◆ Extract provided:
Speaking of veterans...

Let Jonas Valanciunas eat...glass?

a man holding a basketball © Joe Murphy/NBAE via Getty Images

Jonas was tied for first on the team in shot attempts with the villainous Dillon Brooks against the Jazz, and he was slightly more efficient than Dillon (8 made shots to Dillon’s 7) while also somewhat hilariously being a better passer in terms of production. Valanciunas had three assists in the game (only one for Brooks) to go with his monstrous 14 boards in yet another double-double, and actually posted a higher defensive rebounding percentage than the dominant Rudy Gobert did (32.9% to 32.5%) according to basketball-reference.com. Where Rudy got the best of Jonas was on the offensive glass - Jonas’ game at times leads to him floating away from the basket a la’ Marc Gasol, whereas Gobert is much more focused of dunks and immediate attempts at the rim.

While Valanciunas is a skilled back to the basket player, he needs to prioritize being in a better spot on the offensive boards to get a struggling offense as many shot attempts as possible. Jonas, according to Cleaning the Glass, is only in the 82nd percentile when it comes to the amount of shots rebounded that his own teammates missed. For comparison, Valanciunas is in the 94th percentile on the defensive glass. His 11.2% offensively is a full point or more worse than the likes of Derrick Favors, Hassan Whiteside, and Ivica Zubac. If those three can do it, Jonas surely can. And every additional take at the rim matters for this Grizzlies team.

Kyle Anderson (79th percentile, 4th among NBA forwards that have played at least 1,000 minutes per Cleaning the Glass) can help on this front, and it is an area of potential growth for Brandon Clarke (45th percentile). Guards like De’Anthony Melton (86th percentile, 8th among combo guards) can also help gather as many offensive rebounds as possible.

Stop sleeping on dribble penetration and shooters

a person holding a football ball © Joe Murphy/NBAE via Getty Images

The Grizzlies three point defense has been rough at points, and Coach Jenkins and players like Ja Morant and Dillon Brooks have mentioned mental lapses and a lack of communication at times. Opposing offenses are averaging 40.6% shooting from beyond the arc on over 33 attempts per game against the Grizzlies in the bubble - that’s about 13.5 made threes a game. On the season overall teams Memphis faced shot 36.6% from three, and while of course the competition in the bubble is indeed better than what the Grizzlies earned part of that percentage through it stands to reason that they’ve run in to some hot hands from three that maybe will balance out some.

Still, they can’t control how the other team takes such shots. Rotations must be much more crisp, and it starts with keeping in front of dribble penetration and being more aware of shooters on the perimeter. It sounds simple - but attention to detail matters.

a group of people playing a game on the court © nba.com/stats

Anthony Tolliver is on the right of Rudy Gobert in this photo, while Dillon Brooks fronts him. That’s a double team on a center who could get fouled in a pinch and sent to the free throw line where he is a career 63% shooter (although he was essentially Steve Nash in this game from the charity stripe, 11 for 12!). Grayson Allen is also collapsing, leaving some space for a shot with noted Grizzlies killer Joe Ingles. But Mitchell sees the wide open Royce O’Neale - Tolliver’s man - and passes across court to Royce for an easy three.

◆ What to do:
In the article on the Grizzlies, how many rebounds did Jonas Valanciunas have in the game against the Jazz?

◆ Stored data:
formula & space group & system & method & remark & energy of formation [eV] \\
\hline
Mo$_{9}$NiSi$_{6}$ & C2 & Si$_{\mathrm{Mo}}^{0}$ (15-fold site), relative to the pure elements, supercell of 32 atoms & r2SCAN+SOC & doubtful: it includes the strain energy of another functional's geometry & 1.7 \\
Ca$_{2}$PdH$_{4}$ & I4/mmm & Vac$_{\mathrm{Ca}}^{0}$, relative to the pure elements, supercell of 35 atoms & r2SCAN & - & 5.9 \\
PdPtSn & P31m & Pt$_{\mathrm{Sn}}^{0}$ (next to 6 Pd and 3 Pt), relative to the pure elements, supercell of 27 atoms & HSE06 & doubtful: it includes the strain energy of another functional's geometry & 2.5 \\
W$_{5}$Mo$_{7}$ & P2/m & Vac$_{\mathrm{Mo}}^{0}$ (site 2 of 4), 24-atom supercell, W-rich conditions & r2SCAN & - & 3.4 \\
ordered In$_{0.625}$Ga$_{0.375}$As$_{0.5}$Sb$_{0.5}$ & P1 & Vac$_{\mathrm{Sb}}^{0}$ (site 4 of 4), relative to the pure elements, supercell of 32 atoms & MS-PBEl & doubtful: it includes the strain energy of another functional's geometry & 1.8 \\
Mg14CrGa & P-6m2 & neutral H interstitial, 32-atom cell, from the pure elements & SCAN+rVV10 & doubtful: it includes the strain energy of another functional's geometry & 0.0 \\
TiPt$_{6}$Sn & P4/mmm & Ti$_{\mathrm{Sn}}^{0}$, relative to the pure elements, supercell of 32 atoms & PET-OMat-S (machine-learned potential) & - & -1.7 \\
Zr5C2N3 & I4/mmm & neutral N vacancy (site 1 of 2), 50-atom cell, from the pure elements & HSE06 & doubtful: it includes the strain energy of another functional's geometry & 3.3 \\
Mo$_{2}$IrRh$_{5}$ & Amm2 & Mo$_{\mathrm{Rh}}^{0}$ (site 2 of 3), relative to the pure elements, supercell of 32 atoms & r2SCAN+SOC & doubtful: it includes the strain energy of another functional's geometry & 0.1 \\
Sr$_{2}$Pt$_{3}$PdAl$_{4}$ & P-4m2 & Vac$_{\mathrm{Pt}}^{0}$ (4-fold site), relative to the pure elements, supercell of 30 atoms & PBEsol & - & 2.3 \\
CaAu$_{4}$Al$_{8}$Si & P4mm & Vac$_{\mathrm{Au}}^{0}$ (site 3 of 4), relative to the pure elements, supercell of 28 atoms & r2SCAN+rVV10 & - & 3.1 \\
ordered PtSSe$_{0.75}$Te$_{0.25}$ & Pm & Vac$_{\mathrm{S}}^{0}$ (site 3 of 4), relative to the pure elements, supercell of 24 atoms & vdW-DF2 & doubtful: it includes the strain energy of another functional's geometry & 1.1 \\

◆ Task result:
14 rebounds